Jordan's King Abdullah hosted Israeli Foreign Minister Yair Lapid for talks on Thursday about coordinating ways of securing calm in Jerusalem, a frequent flashpoint of Palestinian protests, officials on both sides said.
The visit came "ahead of the (Muslim fast month) of Ramadan and in light of reports of growing tension in Jerusalem", the Israeli foreign ministry said in a statement.
A royal palace statement said Abdullah told Lapid that Israel's "unilateral steps" in the holy city from accelerated Jewish settlement building to its attempts to change the legal status quo of the city undermined a two-state solution.
Israel regards all of Jerusalem as its “eternal and indivisible capital”. It annexed East Jerusalem, which includes the Old City, after the 1967 conflict, in a move that has not won international recognition.
Abdullah pushed for a resumption of stalled Israeli-Palestinian peace talks to resolve the decades old conflict with the goal of setting up an independent Palestinian state that co-exists alongside Israel, the palace statement said
Israeli police confrontations with Palestinians during Ramadan last year helped stoke a May war in Gaza.
Ramadan next month coincides with Judaism's Passover festival and Christian Easter.

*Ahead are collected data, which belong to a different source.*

Calculated properties

| Crystal | Space group | System | Theory | Remark | Result | observed |
|---|---|---|---|---|---|---|
| VWB4 | Pmmm, no. 47 | - | r2SCAN+SOC | - | mean atomic volume 8.3 A^3/atom | - |
| LaAsS | Pnma, no. 62 | - | DFT (r2SCAN) | doubtful: it includes the strain energy of another functional's geometry | E_form -1.91 eV/atom | - |
| C6H22F4N2Sn | P-1, no. 2 | - | DFT (r2SCAN) | - | mean electronic dielectric constant ε_∞ 2.265; directionally averaged long-wavelength refractive index 1.505 | - |
| LaInS2 | R-3m, no. 166 | - | hybrid DFT (HSE06) | - | mean atomic volume 29.0 A^3/atom | - |
| In5N2As2Sb | R3m | +1% uniaxial strain along [0001] | DFT (r2SCAN) | - | strain-induced change in total energy 0.851 meV atom⁻¹; axial stress under uniaxial loading (tensile positive) 1.200 GPa | - |
| LaLuAl2O6 | P4/mmm, no. 123 | at a pressure of 6 GPa | vdW-DF2 | - | electron effective mass m* 0.65 m_0 | - |
| Zr3Ru2Pt | P4/mmm, no. 123 | - | DFT (r2SCAN) | - | theoretical density 10.44 g/cm³; average nearest-neighbor distance 2.836 Å; unit-cell edge length a 3.249 Å; unit-cell parameter c 10.11 Å; avg. NN distance at the Zr site (14 neighbors) 3.038 Å | - |
| Mo7RhNi2 | P3m1, no. 156 | in the Ru7RhNi2 lattice | optB88-vdW | - | computed band gap 0.00 eV | - |
| BaSn | P4/mmm, no. 123 | - | TPSS | - | computed band gap 0.00 eV | - |
| Ta2Mo8AlNi | P-1, no. 2 | - | HISS+SOC | - | electronic DOS in a window of about ±0.4 eV centered on the Fermi energy 0.575 states/eV per atom | - |
| AgAlTiSe4 | I-4, no. 82 | - | HSE03 | - | computed E_g^dir 2.131 eV | - |
| Nb3VAu2 | Pm | - | DFT (r2SCAN) | - | unit-cell edge length a 4.256 Å; cell parameter along the b axis 3.514 Å; unit-cell parameter c 7.097 Å; theoretical density 11.87 g/cm³; average nearest-neighbor distance 2.761 Å | - |
| RbAgSiF6 | P312, no. 149 | - | hybrid DFT (HSE06) | - | computed band gap 5.38 eV | - |
| RuCoNi2Si8 | R-3m, no. 166 | at a pressure of 9 GPa | HISS | - | computed band gap 0.00 eV | - |
| Gd2BiO2 | I4/mmm | - | DFT-PBEsol | - | mean atomic volume 20.2 A^3/atom | - |
| LiF2H | R-3m | +4.5% biaxial strain in the (11-20) plane, other dimensions held | DFT-PBEsol | doubtful | static relative permittivity 12.9 | - |
| Ca2AuO2Cl | R-3m | -1% biaxial strain in the (0001) plane | hybrid DFT (HSE06) | - | computed E_g^dir 4.018 eV; strain-induced change in total energy 1.562 meV atom⁻¹; average in-plane normal stress (+ tensile, − compressive) -1.326 GPa | - |
| Sr4PSbICl | P1 | - | DFT-PBEsol | - | E_form -1.49 eV/atom | - |
| Ga3PAsSb | P3m1, no. 156 | - | DFT (r2SCAN) | - | unit-cell edge length a 4.070 Å; unit-cell parameter c 39.93 Å; theoretical density 5.066 g/cm³; average nearest-neighbor distance 2.440 Å | - |
| Be2HgSSe2 | Cmc21 | - | DFT-PBEsol | - | Θ_D (elastic) 311.2 K | - |
| In7NAs6 | R3m | -1.6% biaxial strain in the (0001) plane | MACE-MPA-0 (machine-learned potential) | - | strain-induced change in total energy 4.854 meV atom⁻¹; average in-plane normal stress (+ tensile, − compressive) -1.791 GPa | - |
| InGa6N4As3 | R3m, no. 160 | - | PET-OMat-S (machine-learned potential) | - | mean atomic volume 17.1 A^3/atom | - |
| Pd4AuCuSn4 | Pm, no. 6 | - | DFT (r2SCAN) | - | computed band gap 0.00 eV | - |
| MgPb3Sn2Se6 | P3m1, no. 156 | uniaxial strain ∥ [11-20]: -2% | DFT-PBEsol | - | strain-induced change in total energy 2.010 meV atom⁻¹; axial stress under uniaxial loading (tensile positive) -1.203 GPa | - |
| TiSnO4 | I-4m2, no. 119 | - | hybrid DFT (HSE06) | - | computed E_g^dir 4.296 eV | - |
| Y2Mn2Ga2C | C2/m, no. 12 | - | DFT (r2SCAN) | - | E_form -0.52 eV/atom | - |
| Ti2Fe2RhNiAl2 | P-4m2, no. 115 | - | DFT-PBEsol | doubtful | electronic DOS in a window of about ±0.2 eV centered on the Fermi energy 0.436 states/eV per atom | - |
| YZr2Rh4Zn | R-3m, no. 166 | in the ScZr2Rh4Zn lattice | DFT (r2SCAN) | - | average nearest-neighbor distance 2.661 Å; avg. NN distance at the Y site (8 neighbors) 2.787 Å | - |
| C40H60N2O6 | P-1, no. 2 | at a pressure of 2 GPa | N12-SX | - | computed E_g^dir 1.677 eV | C40H60N2O6 (P-1): optical gap = 1.91 eV (film, optical absorption) |
| HfSn2SiO8 | Pmmm, no. 47 | - | mBJ | - | computed band gap 3.66 eV | - |
| RbTe | Pbam, no. 55 | - | GW (G0W0 from PBE) | - | computed E_g^dir 2.258 eV | - |
| Pt2NiGa | P4/mmm, no. 123 | - | DFT (r2SCAN) | - | total magnetic moment per atom 0.22 μB/atom | - |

Computed values

1. Ca3PtO4 (space group I4/mmm): DFT-LDA (remark: doubtful) directionally averaged hole effective mass (harmonic mean) 1.744 m_e
2. Al5P2AsBi2 (space group C2): r2SCAN meta-GGA directionally averaged hole effective mass (harmonic mean) 0.277 m_e
3. ordered PbS0.2Te0.8 (space group R3m): MS1 directionally averaged hole effective mass (harmonic mean) 0.782 m_e
4. CdTl2SiSe4 (space group I-42m): SOGGA11 (remark: doubtful: it relaxed to a cell whose proportions differ from the given one's by over 8%) directionally averaged hole effective mass (harmonic mean) 2.668 m_e
5. LiSb3O4Br2 (space group Amm2): DFT (PBEsol) directionally averaged hole effective mass (harmonic mean) 0.791 m_e, G_H 28.76 GPa, isotropic Young's modulus in the Voigt–Reuss–Hill (VRH) scheme 72.88 GPa, Poisson's ratio ν_H in the Hill approximation 0.267, longitudinal wave speed c_L in a polycrystal 3.959 km/s
6. In2Ga3AlP6 (space group P-4m2): DFT (PBEsol) directionally averaged hole effective mass (harmonic mean) 0.212 m_e, G_H 43.02 GPa, isotropic Young's modulus in the Voigt–Reuss–Hill (VRH) scheme 109.1 GPa, elastic constant C11 143.9 GPa, elastic constant C12 31.72 GPa
7. Mg2AsH (space group R-3m): r2SCAN meta-GGA (remark: doubtful) directionally averaged hole effective mass (harmonic mean) 0.404 m_e
8. Li2TeSeO6F2 (space group Cm): DFT-LDA (remark: doubtful) directionally averaged hole effective mass (harmonic mean) 5.834 m_e
9. MgCd3S3Se (space group Cm): TASK directionally averaged hole effective mass (harmonic mean) 0.593 m_e
10. BeZn3S4 (space group P-4m2): DFT (PBEsol) directionally averaged hole effective mass (harmonic mean) 0.412 m_e, G_H 39.78 GPa, isotropic Young's modulus in the Voigt–Reuss–Hill (VRH) scheme 102.9 GPa, elastic constant C11 143.5 GPa, elastic constant C12 37.39 GPa
11. Cs2K2Cd4As3P (space group Cm): HISS directionally averaged hole effective mass (harmonic mean) 0.136 m_e, energy relative to the composition-weighted average of CsKCd2P2 and CsKCd2As2 in their P-3m1 forms 2.272 meV atom⁻¹
12. Na2LiSbSe4 (space group I-4): AM05 directionally averaged hole effective mass (harmonic mean) 1.324 m_e
13. RbAgAu2Se2 (space group C2/m): HLE16 directionally averaged hole effective mass (harmonic mean) 0.850 m_e
14. Rb2K2AuICl2 (space group P2/m): WC (remark: doubtful) directionally averaged hole effective mass (harmonic mean) 1.659 m_e
15. Y4Se5S (space group P-1): r2SCAN meta-GGA (remark: doubtful) directionally averaged hole effective mass (harmonic mean) 0.487 m_e
16. Gd3GaO6 (space group Cm): HSE06 hybrid DFT (remark: doubtful) directionally averaged hole effective mass (harmonic mean) 1.209 m_e
17. As2TlO4F (space group C2/m): DFT (PBEsol) directionally averaged hole effective mass (harmonic mean) 1.226 m_e
18. Sr4O3F2 (space group C2/m): DFT (PBEsol) (remark: doubtful) directionally averaged hole effective mass (harmonic mean) 2.054 m_e
19. LiNbRhTl (space group F-43m): DFT (PBEsol) directionally averaged hole effective mass (harmonic mean) 0.301 m_e, G_H 57.59 GPa, isotropic Young's modulus in the Voigt–Reuss–Hill (VRH) scheme 153.2 GPa, elastic constant C11 198.7 GPa, elastic constant C12 126.8 GPa
20. ordered In0.6Ga0.4P (space group I-4m2): r2SCAN meta-GGA directionally averaged hole effective mass (harmonic mean) 0.195 m_e
21. BaB2PbO6 (space group R-3): SCAN directionally averaged hole effective mass (harmonic mean) 2.771 m_e
22. AgGaSTe (space group I2_12_12_1): r2SCAN+SOC (remark: doubtful) directionally averaged hole effective mass (harmonic mean) 0.251 m_e
23. PbH2CdO2Cl2 (space group P3m1): DFT (PBEsol) directionally averaged hole effective mass (harmonic mean) 1.538 m_e, G_H 11.61 GPa, isotropic Young's modulus in the Voigt–Reuss–Hill (VRH) scheme 31.98 GPa, elastic constant C11 67.16 GPa, elastic constant C12 42.64 GPa
24. Zn3HgSSe2Te (space group Pmm2): r2SCAN meta-GGA directionally averaged hole effective mass (harmonic mean) 0.218 m_e, highest Γ-point phonon frequency of the simulation cell 307.1 cm⁻¹, energy relative to the composition-weighted average of Hg4SSe2Te and Zn4SSe2Te in their Pmm2 forms 13.06 meV atom⁻¹
25. InAl4BP6 (space group P3m1): DFT (PBEsol) directionally averaged hole effective mass (harmonic mean) 0.285 m_e, G_H 42.04 GPa, isotropic Young's modulus in the Voigt–Reuss–Hill (VRH) scheme 108.7 GPa, elastic constant C11 139.6 GPa, elastic constant C12 62.27 GPa
26. Na2SrOsO6 (space group Fm-3m): HSE06 hybrid DFT (remark: doubtful) directionally averaged hole effective mass (harmonic mean) 2.822 m_e
27. Ba5CaSi2O2 (space group Imm2): HLE16 directionally averaged hole effective mass (harmonic mean) 0.393 m_e
28. Cu2HgSiS4 (space group I-42m): HSE06 hybrid DFT directionally averaged hole effective mass (harmonic mean) 0.544 m_e
29. ordered MgS0.2Se0.8 (space group Immm): OFR2 directionally averaged hole effective mass (harmonic mean) 0.604 m_e
30. BiSb3S4Se2 (space group Cm): optPBE-vdW directionally averaged hole effective mass (harmonic mean) 0.643 m_e
31. Cs3AsO4 (space group P63): GAM (remark: doubtful) directionally averaged hole effective mass (harmonic mean) 5.294 m_e
32. Na4LiInO4 (space group C2): DFT (PBEsol) (remark: doubtful) directionally averaged hole effective mass (harmonic mean) 1.904 m_e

Jerusalem is holy to all three faiths. Jordan is the custodian of al Aqsa, a major mosque in Jerusalem's Old City.
The Israeli foreign ministry quoted Lapid as saying that he and Abdullah "agreed that we must work together to calm tension and promote understandings."
Jordan’s Hashemite ruling family is the custodian of the Muslim and Christian holy sites in East Jerusalem.